* Document extract
····················

Nissan Warns Drivers: Don't Put Mobile Phones

Nissan says their remotes use Wi-Fi technology, not line-of-sight infra. Different technologies one is light spectrum the other is RF.

Whether the Freqs of the Mobiles are in the same RF range might not have anything to do with it, most prob. its the induction field around the RF unit. On VHF its quite weak, but theoretically enough to cause damage to circuitry without shielding (HF is quite a different story as anyone with some HamRadio experience will tell you, a decent HF antenna has enough voltage to kill a grown man).

The question we should be asking is… why isn’t there any shielding around the circuitry of the remote? Surely the FCC specifies such shielding for these devices.

Avatar28 says:

GSM phones?

I haven’t seen it mentioned specifically what type of phones cause it. My money, though, would be on GSM phones. I have had one for quite awhile and have noticed several odd effects, especially when my phone is active, sending/receiving data or a phone call. I often get a loud buzzing noise in nearby speakers. By nearby, I mean within several feet. I have even had it occur on a fairly high end home theater system, though only once. I have also seen interference on CRT monitors. The screen goes sort of flickery and crazy, with horizontal lines scrolling down the screen. I have NEVER seen or heard of this phenomenon with CDMA phones.

JBB says:

Can't you read, folks?

Sheesh. “lets talk more about this issue, you can reach me at:” is pretty obviously one of those sorts of trolls trying to make a buck by being stupid in hopes of driving traffic to their sites.

Anyway, my Cingular phone (and at least two other models of cingular phones) throws enough RF to be audible on my car radio, on computer speakers, and audible and visible on televisions I’m standing near. It wouldn’t surprise me to find something that could be scrambled by it.

Clearly Nissan needs to shield their fobs a bit better. They’re supposed to be able to ‘accept’ any interference other devices throw.

Araemo says:

Re: Can't you read, folks?

Cingular uses GSM(which uses TDMA, time division multiple access, IE, instead of a constant signal from your phone, every phone in the area is given a small time slice to broadcast on, which are the pulses you hear on your speakers), which, as Avatar28 pointed out, can cause audible interference on speakers, and visible interference on TVs/CRTs. However, contrary to popular belief, CDMA(IE, verizon, which stands for Carrier division multiple access, IE, different frequencies, so instead of short, high-data pulses, it uses a constant stream of less pulses, which is less noticeable on other equipment.) phones don’t use significantly LESS power(though CDMA does allow finer-tuning of required power at every given moment, max power is a general FCC regulation, not protocol-specific.)

····················

* Assignment
Check these statements against the comments on Nissan remotes and mobile phones. For each one, reply yes if it agrees with them or no if it does not, and quote the words that decide it.
1. Avatar28 has had the buzzing noise occur repeatedly on a fairly high end home theater system.
2. JBB's Cingular phone can be heard on the car radio.
3. According to Araemo, CDMA phones use significantly less power.

* Supplied data
····················

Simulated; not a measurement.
{"formula": "K3Fe2O4", "space_group": "Fdd2", "property": "surface energy and band edges", "of": {"face": "(0 1 0)", "termination": "O, with O at 0.59 Å and K3Fe2 at 1.36 Å beneath it as cut"}, "method": {"name": "r²SCAN+U (U = 2.5 eV on Fe) on a slab", "program": "dft"}, "notes": ["The cut parts a slightly buckled plane of atoms, and a face that ends in the whole plane can have very different values.", "The cut breaks 16.0 K–O (2.65 to 2.81 Å) and 4.0 Fe–O (2.06 Å) bonds per nm², for the two new faces together.", "In the slab, the orbitals that have a U started from the crystal's own filling. The free atoms were slightly shaken. The outer ions' other fillings weren't searched, and one may lie lower.", "The slab is bare and stoichiometric. A learned potential (PET-OMat) chose its cut and starting positions, from which r²SCAN+U relaxed it, with its middle held.", "The remaining notes are on the crystal's structure and ground state.", "In our tests on oxides, the gap in r²SCAN with a U missed measured ones by 0.5 eV on average, and was about as often too wide as too narrow.", "r²SCAN+U can choose the wrong magnetic order, or give one to a crystal that really has none.", "With a U, an order of the d orbitals can distort a crystal far more than it really does."], "caution": "Some of these results are doubtful; see the notes after them.", "values": {"surface_energy_J_per_m2": null, "ionisation_energy_eV": null, "electron_affinity_eV": null}, "structure": {"cell": {"a": 5.985, "b": 11.438, "c": 16.758}, "sites": [["K", "8a", 0, 0, 0], ["K", "8a", 0, 0, 0.218], ["K", "8a", 0, 0, 0.606], ["Fe", "8a", 0, 0, 0.414], ["Fe", "8a", 0, 0, 0.8001], ["O", "16b", 0.0159, 0.1825, 0.1121], ["O", "16b", 0.1201, 0.1188, 0.7343]], "relaxed_in": "r²SCAN+U (U = 2.5 eV on Fe)", "starting_structure": "a measured one from the Crystallography Open Database", "slab": {"atoms": 36, "thickness_A": 11.4, "surface_cell": {"a": 5.98, "b": 8.9, "gamma": 70.3}}}, "ground_state": {"method": "r²SCAN+U", "program": "dft", "energy_above_hull_meV_per_atom": 36, "magnetic_order": "ferrimagnetic"}, "notes_on_the_results": {"notes": ["Those differ slightly, which adds to the error of any difference between the runs, and can by itself fail a check.", "The slab, or the cell that it's set against, may not have kept the crystal's state of spins and orbitals, since the slab has under a quarter of that cell's gap. So its figures are unreliable, and none is given as a value.", "The remaining notes are on the crystal's structure and ground state.", "The crystal's relaxation began in space group Fddd with 18 atoms in the primitive cell, and didn't keep that symmetry.", "The lowest calculated mixture of competing phases rests on the fitted energy of Fe, with which that metal's compounds are usually off by 0.1 eV for each of its atoms, and seldom by over 0.3. Alloys and other metal-rich compounds of Fe are left out in r²SCAN+U, and one of them might lower the mixture."], "on_the_method": {"known_error": "None applies, since it gives no value."}}, "run_times": {"this_property": ["The learned potential PET-OMat, first guess at the structure, which DFT may not use (18 atoms): 8 s on 4 vCPUs (Intel Xeon).", "The learned potential PET-OMat, screening and relaxations of candidate slabs, 4 runs: from 1.8 min (at most 96 atoms, 1 face) to 6.8 min (at most 96 atoms, 14 faces) on 16 vCPUs (AMD EPYC), summing to 16 min.", "r²SCAN+U single point, with its SCF unconverged, 4 runs (spin-polarised, cell with vacuum): from 27 min (72 atoms, 12 k-points) to 78 min (90 atoms, 8 k-points) on 16 vCPUs, summing to 3.2 h.", "r²SCAN+U single point (72 atoms, 12 k-points, spin-polarised, cell with vacuum): 86 min on 32 vCPUs (Intel Xeon).", "r²SCAN+U single point, 2 runs (spin-polarised, cell with vacuum): 3.2 min (36 atoms, 20 k-points) and 25 min (90 atoms, 8 k-points) on 16 vCPUs.", "r²SCAN+U single point, 3 runs (18 atoms, spin-polarised): from 53 s (48 k-points) to 76 s (60 k-points) on 4 vCPUs (Intel Xeon), summing to 3.4 min.", "r²SCAN+U single point, 6 runs (spin-polarised): from 27 s (18 atoms, 120 k-points) to 44 min (72 atoms, 63 k-points, cell with vacuum) on 16 vCPUs, summing to 64 min.", "r²SCAN+U single point (72 atoms, 63 k-points, spin-polarised, cell with vacuum): 12 min on 32 vCPUs (AMD EPYC).", "r²SCAN+U relaxation in a fixed cell, 3 runs (spin-polarised): from 47 s (18 atoms, 60 k-points, 8 steps) to 3.9 min (54 atoms, 6 k-points, cell with vacuum, 9 steps) on 16 vCPUs, summing to 6.0 min.", "r²SCAN+U single point, out of memory, 2 runs (90 atoms, 8 k-points, spin-polarised, cell with vacuum): 6 s each on 16 vCPUs (AMD EPYC).", "r²SCAN+U single point, unfinished (90 atoms, 60 k-points, spin-polarised, cell with vacuum): 34 min on 32 vCPUs (Intel Xeon).", "r²SCAN+U relaxation in a fixed cell (36 atoms, 6 k-points, spin-polarised, cell with vacuum, 7 steps): 12 min on 16 vCPUs (Intel Xeon).", "r²SCAN+U single point with band energies (18 atoms, 24 k-points, bands at 1 k-point, spin-polarised): 26 s on 4 vCPUs (Intel Xeon).", "HSE06 single point with band energies (18 atoms, 24 k-points, bands at 1 k-point, spin-polarised): 87 s on 16 vCPUs (AMD EPYC).", "Together these used 155 vCPU-hours.", "These runs were for 5 cuts of its faces together."]}}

····················

* Exercise solution
1. No: "I have even had it occur on a fairly high end home theater system, though only once."
2. Yes: "throws enough RF to be audible on my car radio"
3. No: "phones don’t use significantly LESS power"